Kituba-TTS-Dataset
License:
NOODL-1.0
Steward:
Institute of African Digital Humanities
Task: TTS
Release Date: 12/10/2025
Format: WAV, TSV
Size: 553.28 MB
Description
Paired audio and text data on Kituba (mkw), a language spoken in Congo. The audio corpus consists of 8,302 clips read by one speaker, totalling 350 min 11.98 sec. The dataset also contains a mapping file of audio and text with 8,173 lines. Each line begins with the name of an audio file, followed by a tab and then the corresponding text excerpt. This dataset is suitable for TTS tasks.
Specifics
Licensing
Nwulite Obodo Open Data Licence 1.0 (NOODL-1.0)
https://licensingafricandatasets.com/nwulite-obodo-licenseConsiderations
Restrictions/Special Constraints
Although the transcription of the audio recording was created using a standardised writing system, it may not reflect the standard used by the wider Kituba (mkw) community. This is often the case in communities using a low-resource language, where different writing standards may be in use. Therefore, this should be taken into account when using this dataset for TTS and ASR tasks. Ideally, the resulting TTS or ASR models should explicitly state which writing system was used.
Forbidden Usage
Generative AI, reproduction, duplication, modification, augmentation, copying, distribution, transmission, display, sale, transfer, publication or creation of derivative works without the explicit permission of the the legal owner of the dataset.
Processes
Intended Use
The dataset is suitable for speech-related tasks. - Automatic speech recognition (ASR): Audio–text alignment allows the training or evaluation of speech recognition models for Kituba (mkw), which is a valuable tool for language technology. Please be aware that the read sentences are written in a writing standard, which may co-exist with other writing standards within the Kituba community. - Text-to-speech (TTS): The dataset contains clean sentence–audio pairs read by the same speaker, totalling 5.83 hours. This makes the dataset suitable for training or evaluating text-to-speech models. Again, note that the writing standard may be just one of several in use within the community.
Metadata
Language
Kituba is a widely used Bantu-based creole lingua franca spoken in the Republic of the Congo and the Democratic Republic of the Congo. Emerging historically as a simplified variety of Kongo (Kikongo), it has expanded into an independent language with millions of speakers across urban and rural regions. Today, Kituba serves as a national language in both countries and functions in everyday communication, education, administration, religious contexts, and the media.
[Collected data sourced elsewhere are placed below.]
Output of a DFT surrogate

Calculations on the (011) surface of CuAuAl (Ama2) with ML-r2SCAN yield a surface energy of 1.2 J m⁻². Calculations on Y(0001) on AlN(11−20) (wurtzite structure) with ML-r2SCAN+rVV10 with HSE06 band edges yield an n-type SBH of 2.3 eV. Calculations on Bi(As3)3 (P-1) with ML-HSE06+D3 yield an estimated band-gap energy of 0.8 eV. With ML-r2SCAN, quasi-harmonic to first order, we obtain for ErMnSiSO$_{2}$ (P2$_{1}$3, #198) a r²SCAN orientation-averaged coefficient of linear thermal expansion at 300 K of 9 ppm/K. With ML-HSE06 + spin-orbit coupling, we obtain for a GaPSb (Sb fraction 0.3125)/GaPSb (Sb fraction 0.5) heterostructure, strained to AlP (110) (remark: this method failed a lab check) a conduction band discontinuity ΔE$_{c}$ (positive if higher in GaP$_{0.5}$Sb$_{0.5}$) of -0.1 eV. With ML-r2SCAN+D3, we obtain for amorphous aluminum-germanium-selenium (15 at.% Al, 17 at.% Ge and 68 at.% Se) (remark: a learned potential made the glass) an estimated electronic gap not counting tail states of 1.8 eV. With ML-r2SCAN+U, we obtain for beta-NiB$_{4}$O$_{7}$ (at 300 K) a κ$_{L}$ (isotopically pure) of 35 W/mK. Calculations on Ca$_{2}$Mo$_{3}$O$_{8}$ (P-1, #2) with ML-r2SCAN+U (remark: without LO-TO splitting) yield a highest Γ-point phonon frequency of 692 cm⁻¹. Calculations on the monoclinic ScTaO$_{4}$(110)/SiC(100) (F-43m) heterojunction, fit 2 with ML-r2SCAN+rVV10 with HSE06 band edges yield a valence band discontinuity ΔE$_{v}$ (positive if higher in ScTaO$_{4}$) of -3.0 eV. Calculations on Ba5Sr10Si6Ge12 (P4/mmm) with ML-r2SCAN yield an unscreened plasma frequency of 1.4 eV. With ML-r2SCAN+rVV10 with HSE06 band edges, we obtain for N on Te's site in BaTe (Fm-3m) (in the growth that favours it most) (remark: further charges may be stable) a midgap formation energy of 2.5 eV. With ML-r2SCAN+rVV10, we obtain for rhombohedral SnSb$_{2}$Te$_{4}$(0001)/cubic La$_{2}$O$_{3}$(110) (remark: this method failed a lab check) an interfacial work of separation of 0.4 J m⁻². With ML-r2SCAN, we obtain for a (01-12) slab of Sc$_{2}$O$_{3}$ (scandia) (R-3c, #167) an ionization potential of 5.7 eV. Calculations on BaZn$_{4}$CsO$_{7}$ (P1, #1) with ML-HSE06 yield an electronic dielectric constant of 3.5. Calculations on amorphous W-Zr-Al-Sr-O (cation ratio W:Zr:Al:Sr = 45:26:18:11) with ML-r2SCAN+rVV10 (remark: a learned potential made the glass) yield a density (d) of 5.3 g/cm3. Calculations on a ZrRu$_{2}$ contact to In$_{2}$AsP(110) with ML-r2SCAN with HSE06 band edges (remark: this method failed a lab check) yield an n-type SBH of -0.1 eV. With ML-r2SCAN+rVV10 with HSE06 band edges, we obtain for the orthorhombic ZnAs(010)/tetragonal Ag$_{2}$BaGeS$_{4}$(001) heterojunction a valence band discontinuity ΔE$_{v}$ (positive if higher in ZnAs) of 0.7 eV. With ML-HSE06, we obtain for CaPt$_{2}$AlSi (Fdd2, #43) an estimated band-gap energy of 0.0 eV. Calculations on the (010) surface of SbV2O7 (P21/c) with ML-r2SCAN yield an ionization potential of 6.7 eV. With ML-r2SCAN+rVV10 with HSE06 band edges, we obtain for the Os(10-10)/1L BiOI contact (remark: this method failed a lab check) an n-type SBH of -0.4 eV. With ML-r2SCAN+rVV10, we obtain for Tb$_{2}$NCl$_{3}$ (C2/m, #12) an E$_{f}$ of -2.5 eV atom⁻¹. With ML-r2SCAN, we obtain for Ra$_{2}$SiS$_{4}$ (Pnma, #62) an estimated band-gap energy of 3.5 eV. Calculations on Zr$_{2}$CuSi (P4$_{1}$22, #91) with ML-r2SCAN yield an unscreened plasma frequency of 2.4 eV. With ML-DD-RSH-CAM with spin-orbit coupling, we obtain for Pr$_{2}$SnS$_{5}$ (Pbam, #55) (remark: 4f levels left out) an estimated band-gap energy of 0.6 eV.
Approximate values from a learned model for known or invented materials (not simulated directly).

| compound | method | remark | work of separation [J/m²] |
|---|---|---|---|
| bilayer of Nb5P2Te4 | ML-r2SCAN+rVV10 | this method failed a lab check | 0.39 |
| bilayer of MnF4 | ML-r2SCAN+rVV10 | this method failed a lab check | 0.28 |
| bilayer of CaCl2 | ML-r2SCAN+rVV10 | this method failed a lab check | 0.19 |
| bilayer of GaOBr | ML-r2SCAN+rVV10 | this method failed a lab check | 0.22 |
| bilayer Ta2PtS6 | ML-r2SCAN+rVV10 | this method failed a lab check | 0.34 |
| bilayer of BiSBr | ML-r2SCAN+rVV10 | this method failed a lab check | 0.24 |
| bilayer of TiPSe3 | ML-r2SCAN+rVV10 | this method failed a lab check | 0.28 |
| bilayer of Sb2S2Se | ML-r2SCAN+rVV10 | this method failed a lab check | 0.30 |
| bilayer of CaAsS3 | ML-r2SCAN+rVV10 | this method failed a lab check | 0.23 |
| bilayer CuInP2Se6 | ML-r2SCAN+rVV10 | this method failed a lab check | 0.28 |
| bilayer of PbAs2Se4 | ML-r2SCAN+rVV10 | this method failed a lab check | 0.32 |
| bilayer of AuBr | ML-r2SCAN+rVV10 | this method failed a lab check | 0.25 |
| bilayer of Ga2Te5 | ML-r2SCAN+rVV10 | this method failed a lab check | 0.28 |
| bilayer of MgTl2S4 | ML-r2SCAN+rVV10 | this method failed a lab check | 0.31 |
| bilayer of Cd3Te2O6Br2 | ML-r2SCAN+rVV10 | this method failed a lab check | 0.34 |
| bilayer of AgAlAs2Se6 | ML-r2SCAN+rVV10 | this method failed a lab check | 0.27 |
| bilayer of TaRuTe4 | ML-r2SCAN+rVV10 | this method failed a lab check | 0.36 |
| bilayer AgSnSO3F3 | ML-r2SCAN+rVV10 | this method failed a lab check | 0.33 |
| bilayer La2NbI2 | ML-r2SCAN+rVV10 | this method failed a lab check | 0.26 |
| bilayer of PdSe | ML-r2SCAN+rVV10 | this method failed a lab check | 0.57 |
| bilayer KC2H3O3 | ML-r2SCAN+rVV10 | this method failed a lab check | 0.22 |
| bilayer of RbW2O2S6 | ML-r2SCAN+rVV10 | this method failed a lab check | 0.28 |
| bilayer of FeTe | ML-r2SCAN+rVV10 | this method failed a lab check | 0.32 |
| bilayer of Ga2TeS | ML-r2SCAN+rVV10 | this method failed a lab check | 0.24 |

Predictions of a model fitted to DFT for known or invented materials

## SiS (space group Pmna), neutral S vacancy defect, in the sulfur-rich limit
ML-DFT-r2SCAN results
formation energy: 2.59 eV

## Nb2Ni9Pd (space group P4/mmm), (001) surface
ML-DFT-r2SCAN results
surface energy: 2.18 J/m²

## Cu, dilute Ag impurity
ML-DFT-r2SCAN results
heat of solution from its element: 0.61 eV

## AgZn/germanium(111) Schottky contact
ML-r²SCAN with HSE06 band edges results
remark: this method failed a lab check
electron barrier: 0.68 eV

## Zn4SeS3 (space group P-43m)
ML-DFT-r2SCAN results
static dielectric constant: 8.9

## amorphous lanthanum phosphorus oxide (P/(La+P) = 0.21)
ML-r²SCAN+rVV10 results
remark: a learned potential made the glass
formation energy: -3.53 eV/atom

## Y2Sb2O (space group C2/m)
ML-HSE06 with spin-orbit coupling results
estimated band gap: 0.00 eV

## CaCdO2 (space group Pnma), vacancy-mediated Cd self-diffusion, ion charge: 3, path: the easiest
ML-r²SCAN on a learned potential's paths results
migration barrier: 1.17 eV

## BaDy2O4 (space group Pnma), (001) surface
ML-RPBE results
adsorption energy of C by RPBE: 4.56 eV

## cubic ceria(111)/orthorhombic Ba2ZnAs2(010) junction
ML-r²SCAN+rVV10 with HSE06 band edges results
valence offset (film less substrate): -2.77 eV

## Sc6Ir7Ga16 (space group Fm-3m), neutral Ga vacancy defect, in the gallium-rich limit
ML-DFT-r2SCAN results
formation energy: 0.76 eV

## orthorhombic SrSn(010)/chalcopyrite silver aluminum telluride (110) stack
ML-r²SCAN+rVV10 with HSE06 band edges results
remark: this method failed a lab check
electron barrier: 0.86 eV

## cadmium(0001) bonded to boron nitride (0001) (layered boron nitride type)
ML-r²SCAN+rVV10 results
remark: this method failed a lab check
work of separation: 0.37 J/m²

## Zn2GaFeBiIr5 (space group P4/mmm)
ML-DFT-r2SCAN results
estimated band gap: 0.00 eV

## AgLuMo2O8 (space group C2/m), temp. 300 K
ML-DFT-r2SCAN results
isotopically pure lattice thermal conductivity: 1.31 W/(m K)

## GeP2 (space group Pnma)
ML-r²SCAN and r²SCAN+rVV10 results
electronic permittivity: 9.9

compound  symmetry  system  functional  remark  result
Ac4CsTe3  Cmmm, no. 65  (2 0 1) face  an ML model of the study of adsorption in HSE06+D4 (starting from r²SCAN's structures)  -  adsorption energy of H by HSE06+D4 -0.68 eV
two-layer CdBr2 slab  -  -  ML-r²SCAN+rVV10  this method failed a lab check  work of separation 0.185 J/m²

## hexagonal AuSn(10-11)/tetragonal ZrH2(101) stack
ML-r²SCAN+rVV10 results
remark: this method failed a lab check
work of separation: 1.9 J/m^2

## Cmcm Hf3AlN(001) on P63/m Ba4Ta2O9(0001)
ML-r²SCAN+rVV10 results
remark: this method failed a lab check
work of separation: 0.8 J/m^2

## Pm-3m YPt3(100) on P4mm BaTiO3(110)
ML-r²SCAN+rVV10 results
remark: this method failed a lab check
work of separation: 1.8 J/m^2

## trigonal La2O3(0001)/trigonal SiO2(10-10) stack
ML-r²SCAN+rVV10 results
remark: this method failed a lab check
work of separation: 3.0 J/m^2

## tetragonal TiGa3(001)/monoclinic Ir4Si5(001) stack
ML-r²SCAN+rVV10 results
remark: this method failed a lab check
work of separation: 3.1 J/m^2

## Fm-3m Ar(100) on Fm-3m Cu(100), fit 3
ML-r²SCAN+rVV10 results
remark: this method failed a lab check
work of separation: 0.3 J/m^2

## WC-type MoP(10-11)/cubic YSb(100) stack, coincidence cell 2
ML-r²SCAN+rVV10 results
remark: this method failed a lab check
work of separation: 2.0 J/m^2

## monoclinic MgMoO4(110)/cubic Y2O3(110) stack
ML-r²SCAN+rVV10 results
remark: this method failed a lab check
work of separation: 1.1 J/m^2

## P42/mnm GeO2(100) on F-43m TbNiSb(110)
ML-r²SCAN+rVV10 results
remark: this method failed a lab check
work of separation: 1.7 J/m^2

## trigonal CaCd2As2(0001)/rutile IrO2(110) stack
ML-r²SCAN+rVV10 results
remark: this method failed a lab check
work of separation: 1.7 J/m^2

## I4/mmm Pt2Si(112) on P42/mnm TiO2(110)
ML-r²SCAN+rVV10 results
remark: this method failed a lab check
work of separation: 0.8 J/m^2

## hexagonal WN(10-12)/α-Ta(110) stack
ML-r²SCAN+rVV10 results
remark: this method failed a lab check
work of separation: 5.5 J/m^2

Surrogate-model predictions.

[ML-r2SCAN+rVV10] Sr₃Al₂O₆ (P4̄2m): rigidity modulus = 53 GPa
[ML-r2SCAN+rVV10] Ba₂N₂At (C2/c): rigidity modulus = 17.0 GPa
[ML-r2SCAN] NaPt₂O₆ (P3̄1m): rigidity modulus = 30.6 GPa
[ML-r2SCAN] KAu₃Mn(CN)₆ (P312): rigidity modulus = 9.1 GPa
[ML-r2SCAN] YRu₁₀Sc₂ (Immm): rigidity modulus = 67 GPa
[ML-r2SCAN+rVV10] ZrSnSe₃ (P2₁/m): rigidity modulus = 17.4 GPa
[ML-r2SCAN] BaCaSN (Cmcm): rigidity modulus = 27.3 GPa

Its simplified grammar and broad communicative reach make it one of the most accessible and widely used languages of Central Africa.
Variant
Kituba (mkw) is known by different names depending on region and institutional context. In the Democratic Republic of Congo (DRC), it is officially called Kikongo ya leta (‘State Kikongo’), highlighting its administrative and educational role, while in Congo-Brazzaville it is commonly referred to simply as Kituba. Other appellations such as Munukutuba or Kikongo-Kituba appear in linguistic and sociolinguistic literature, reflecting its origins as a contact variety based on Kikongo dialects. Despite these different labels, all refer to the same language, whose internal variation remains relatively limited compared to the broader diversity of Kikongo varieties.
Alphabet
The alphabet used to create transcriptions of audio files that constitute this dataset is Latin-based. It contains the following characters: a, b, d, e, f, g, h, i, k, l, m, n, o, p, r, s, t, u, v, w, y, z, mb, mp, mf, ng, nk, ns, nt, nd
Source
This dataset was created using self-audio recordings of a male native speaker. The speaker then transcribed the recordings. This task aimed to produce datasets suitable for developing text-to-speech models for the Kituba (mkw) language. The speaker was guided through the process using open questions provided by the research coordinator.
Domain
The questions which prompted the speech recorded by the native speaker of Kituba (mkw) covered a variety of domains relevant to the cultural practices of the Kituba (mkw) community, and pertained to mostly the following genres: procedural, opinion and philosophical.
Size
Total size is 553,28 MB
Structure
The dataset contains 8,302 audio clips and a mapping file of audio and text with 8,173 lines. Each line begins with the name of an audio file, followed by a tab and then the corresponding text excerpt.
Sample
kituba_TTS_03_T2_T3.wav quel èè plat
kituba_TTS_03_T3_T4.wav bét lénda lamba naa
kituba_TTS_03_T4_T5.wav bangasi
kituba_TTS_03_T5_T6.wav quel èè plat bét lénda lamba
kituba_TTS_03_T6_T7.wav na bangasi
kituba_TTS_03_T7_T8.wav bien na bangasi
kituba_TTS_03_T8_T9.wav bét lénda lamba ba madia mingi
kituba_TTS_03_T10_T11.wav na ba, na bangasi
kituba_TTS_03_T11_T12.wav bét lénda lamba ba madia mingi
kituba_TTS_03_T12_T13.wav ba madia nèt